18 Apr 2008
Aiming high-power pulses of laser light into a thunderstorm has helped a French–German collaboration to deliberately trigger electrical activity in thunderclouds.
Researchers could soon have a better understanding of lightning strikes thanks to a mobile terawatt laser that probes thunderclouds with femtosecond pulses. The team has developed a mobile terawatt laser known as "Teramobile", which it claims has induced electrical activity in thunderclouds for the first time. (Optics Express 16 5757).
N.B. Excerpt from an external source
At the DD-PBE0 level, oxygen vacancy (V_O) in a-Ga2O3 (Fermi energy at E_C, chemical potential set by ½O2) (remark: a learned potential made the glass; not checked against measurements) shows a standard deviation among samples of the sum E_f(most stable site) + long-range E_m, charge +2 of 0.31 eV.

"The Teramobile laser emits 400 TW peak power pulses with a duration of 100 fs and pulse energy of 400 mJ and is the first mobile laser of its class," Jérôme Kasparian, a researcher from the University of Lyon, told optics.org. "The present results are very encouraging because they are the first demonstration of the effect femtosecond pulses can have on thunderclouds."
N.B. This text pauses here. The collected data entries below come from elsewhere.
DFT results

r2SCAN predicts that YPuO4 (P4/mmm) has an effective DOS N_v (T = 300 K) of 1.8e+20 per cm³, a valence-band separation E_v1 − E_v2 within the VBM spin channel of 0.03 eV and an energy separation between the spin-up and spin-down valence-band maxima of 0.17 eV.

r²SCAN+rVV10 predicts that C16H12N2S3 (P-1) has a n(S 3p) per atom summed over filled states of 3.9 and an occupied S 3p band centre relative to the VBM of -2.95 eV.

r²SCAN+rVV10 predicts that Na3LiTh2Te6 (C2/m) has a cell volume per atom of 32.1 Å³/atom.

r2SCAN predicts that LiThPdGe2 (I-4m2) has a product of resistivity and electron mean free path along the least favourable axis of 23.8 ×10⁻¹⁶ Ω m².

Calculated properties

(110)-oriented Cu₃NiSc₄ surface (space group P4/mmm), 4.5 Å film; GGA-PBEsol; surface formation energy: 1.36 J/m²
(110)-oriented Na₂KP surface (space group Fm-3m), 5.1 Å film; r2SCAN meta-GGA; surface formation energy: 0.33 J/m²
(110)-oriented GaCoRhFe surface (space group F-43m), 8.2 Å film; r2SCAN meta-GGA; surface formation energy: 2.10 J/m²
(10-11)-oriented potassium calcium bromide surface (space group R-3), 12.5 Å film; WC (remark: doubtful: it includes the strain energy of another functional's geometry); surface formation energy: 0.25 J/m²
(100)-oriented Au₄Ti surface (space group I4/m), 12.9 Å film; EAM (force field); surface formation energy: 1.19 J/m²
(10-10)-oriented TaBaSe₃ surface (space group P6₃/mmc), 18.4 Å film; GAM (remark: doubtful: it includes the strain energy of another functional's geometry); surface formation energy: 0.17 J/m²
ZrCoGe (space group Pnma), (001) surface, 10.7 Å film; r²SCAN+rVV10; surface formation energy: 2.80 J/m²
(100)-oriented BiTi₃ surface (space group I4/mcm), 10.7 Å film; BEEF-vdW (remark: doubtful: it includes the strain energy of another functional's geometry); surface formation energy: 1.09 J/m²
(101)-oriented PdCoZr₄ surface (space group P4/mcc), 4.1 Å film; GGA-PBEsol; surface formation energy: 1.88 J/m²
(100)-oriented Sn₂Pb₃Se₅ surface (space group Immm), 8.5 Å film; PET-MAD-S 1.6 (machine-learned potential); surface formation energy: 0.24 J/m²
(11-20)-oriented ordered In₀.₅Ga₀.₅As surface (space group R-3m), 9.6 Å film; PET-MAD-S 1.6 (machine-learned potential); surface formation energy: 0.30 J/m²
Na2Li2SrP2 (space group R-3m), (11-20) surface, 11.1 Å film; r2SCAN meta-GGA; surface formation energy: 0.73 J/m²
(11-20)-oriented ZrHf₃C₂N₂ surface (space group R3m), 6.5 Å film; GGA-PBEsol; surface formation energy: 3.41 J/m²
Zr4IrPt (space group P4/mcc), (101) surface, 6.3 Å film; HSE06 hybrid DFT (remark: doubtful: it includes the strain energy of another functional's geometry); surface formation energy: 1.86 J/m²
Y2ZnSn (space group P21/m), (010) surface, 8.4 Å film; PET-OMat-S (machine-learned potential); surface formation energy: 1.00 J/m²
(001)-oriented PtFe₂ surface (space group I4₁/amd), 11.3 Å film; r2SCAN meta-GGA; surface formation energy: 2.04 J/m²
(10-10)-oriented CuCoRu surface (space group P-3m1), 6.7 Å film; HSE12 (remark: doubtful: it includes the strain energy of another functional's geometry); surface formation energy: 2.16 J/m²
(100)-oriented trinickel aluminide surface (space group Pmmn), 6.1 Å film; HSE12s (remark: doubtful: it includes the strain energy of another functional's geometry); surface formation energy: 1.88 J/m²
NbCo2Cu (space group Fm-3m), (110) surface, 8.2 Å film; PET-OMat-S (machine-learned potential); surface formation energy: 2.15 J/m²
(100)-oriented Si₂CGe surface (space group C2), 17.2 Å film; r2SCAN meta-GGA; surface formation energy: 1.16 J/m²
(110)-oriented ZnZr₅ surface (space group P4/mmm), 6.7 Å film; HSE06 hybrid DFT (remark: doubtful: it includes the strain energy of another functional's geometry); surface formation energy: 1.57 J/m²
(010)-oriented Mo₄V surface (space group C2/m), 6.6 Å film; MACE-MPA-0 (machine-learned potential); surface formation energy: 2.93 J/m²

Conventional methods of triggering lightning use an electrically conductive channel to provide a path of least resistance to a potential discharge such as rockets pulling wires or classic lightning rods. The Teramobile team has instead used high intensity laser pulses to create an electrically conducting plasma channel.
"The plasma channel is a path of ionized air (known as a filament), which we found behaved like any conductor pointed towards thunderclouds," explained Kasparian. "We observed the preliminary step of a lightning strike (known as "corona discharge") at its tip and by adjusting the laser's energy, power, focusing and pulse sequence we may trigger a fully developed lightning discharge."
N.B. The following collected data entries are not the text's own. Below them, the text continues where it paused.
First-principles data

At the r2SCAN+U level, scheelite-type SrCrO<sub>4</sub> shows a bulk modulus of 77 GPa.
At the r²SCAN level, the titanium niobium indium nitride Ti<sub>3</sub>NbIn<sub>2</sub>N<sub>2</sub> (P3m1, no. 156) (remark: the magnetic order is undecided) shows a largest atomic moment of 0.06 μB, a magnetisation of 0.01 T, a size of the spin polarisation at Fermi level of 1 % and a lead of parallel spins over the best other order of 1 meV per magnetic atom.
According to r²SCAN, the titanium iron antimonide Ti<sub>5</sub>FeSb<sub>2</sub> (I4/mcm, no. 140) has a volume of 17.4 Å³/atom. When it is measured, the volume is 17.76 Å³/atom (diffraction).
According to r²SCAN, the iron silicide Fe<sub>2</sub>Si (P-3m1, no. 164) has a magnetisation μ0M in r2SCAN of 0.00 T.
According to r²SCAN, Zr<sub>2</sub>Ir intermetallic (I4/mcm, no. 140) has a shear modulus of 35 GPa and a Young's modulus of 96 GPa.
At the r²SCAN level, the (010) surface of SiO2 (Cm) shows a work function of 7.02 eV. Experimentally, SiO2 (phase not stated) has a work function of 5 eV.
According to r2SCAN+U, the mercury tungsten oxide Hg<sub>2</sub>WO<sub>4</sub> (C2/c, no. 15) has a density of 9.40 g/cm³ and an energy above competing phases of -28 meV/atom.
At the r2SCAN+rVV10 level, the rubidium lithium telluride RbLiTe (P4/nmm, no. 129) shows a bulk modulus of 21 GPa.
According to r²SCAN, the lanthanum nickel arsenide LaNiAs<sub>2</sub> (P4/nmm, no. 129) has a formation energy of -1.00 eV/atom.
At the r²SCAN level, the (001) surface of Tl2CoF4 (I4/mmm) shows a surface energy of 0.11 J/m2.
At the r²SCAN level, Y3AlN (Pm-3m) shows a bulk modulus of 93 GPa.
At the r²SCAN level, Eu3Si4P6 (P21/m) shows a computed band gap of 0.00 eV.
At the r²SCAN level, Si<sub>2</sub>BP (R3m, no. 160) shows a net magnetic moment of 0.00 μB/atom.
According to r²SCAN, Zr4SiC3 (P63/mmc) has a shear strain at the peak stress of 11 % and an ideal shear strength of the (001) planes along a of 11.22 GPa.
According to r²SCAN, the bismuth iron oxide Bi<sub>2</sub>FeO<sub>6</sub> (P321, no. 150) has a density of 8.11 g/cm³ and a cohesive energy of 4.12 eV/atom.
According to r²SCAN, the barium copper sulfide BaCu<sub>2</sub>S<sub>2</sub> (I4/mmm, no. 139) has a net magnetic moment of 0.00 μB/atom.
According to diffusion Monte Carlo on cohesion (with LDA's fixed nodes, against r2SCAN), Ba<sub>2</sub>P<sub>2</sub>Se<sub>6</sub> (P2<sub>1</sub>/c, no. 14) has a correction by diffusion Monte Carlo to the cohesive energy of -0.01 eV per atom.
According to r²SCAN, the lithium copper zirconium selenide Li<sub>2</sub>Cu<sub>2</sub>ZrSe<sub>4</sub> (I-42m, no. 121) has a formation energy of -0.99 eV/atom.
According to r²SCAN, a (110)-oriented surface of calcium carbide CaC<sub>2</sub> (I4/mmm, no. 139) has an ionization energy of 5.17 eV.
According to PBEsol+DMFT at 600 K with a fixed double counting, paramagnetic, the vanadium cobalt silicide VCoSi (Pnma, no. 62) has a paramagnet's gap by DMFT of 0.0 eV, a mass enhancement by DMFT of 1.39, an electronic heat capacity coefficient γ by DMFT, per formula unit of 3.8 mJ/(mol K²), a largest instantaneous local moment along one axis by DMFT of 1.91 μB and a paramagnet's largest lasting local moment along one axis by DMFT of 0.28 μB.
At the r²SCAN level, the lutetium iron boride LuFeB<sub>4</sub> (Pbam, no. 55) shows a formation energy of -0.62 eV/atom.
At the r²SCAN level, the potassium scandium telluride KScTe<sub>2</sub> (R-3m, no. 166) shows a net magnetic moment of 0.00 μB/atom.
According to r2SCAN+rVV10, Sc<sub>2</sub>CSb (P6<sub>3</sub>/mmc, no. 194) has a formation energy of -0.89 eV/atom.
According to r2SCAN+DMFT at 600 K with a fixed double counting, paramagnetic, Fe<sub>8</sub>Ga intermetallic (R-3, no. 148) (double counting: fixed, bands: r2scan, kelvin: 600) has a paramagnet's gap by DMFT of 0.0 eV, a lasting local moment by DMFT of 1.81 μB and a largest instantaneous local moment along one axis by DMFT of 2.35 μB.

Ionized filaments are uniquely observed in the non-linear propagation of ultrashort, high-intensity laser pulses. "A dynamic balance is established between the self-focusing of the beam, which is due to the higher intensity in its centre increasing the refractive index," explained Kasparian. "This is balanced with the defocusing by the plasma generated by multiphoton ionization."
The group believes that the key to its success is the combination of a mobile laser that combined high-power pulses at moderate energy. Until then, previous attempts used lasers with longer pulses.
This femtosecond laser emits with enough pulse power to allow the laser light to self-guide and create a plasma channel that ionizes the air over large distances. "The ultrashort laser pulses concentrate their energy into a huge power, which leads to 100 µm thin channels of plasma that propagate over distances greater than 100 m," commented Kasparian.
The team plans to use the observable effect to establish which laser parameters improve the effect. It also intends to increase the plasma lifetime and density by building a new laser that will be 10 times more powerful and able to send out bursts of pulses rather than single pulses.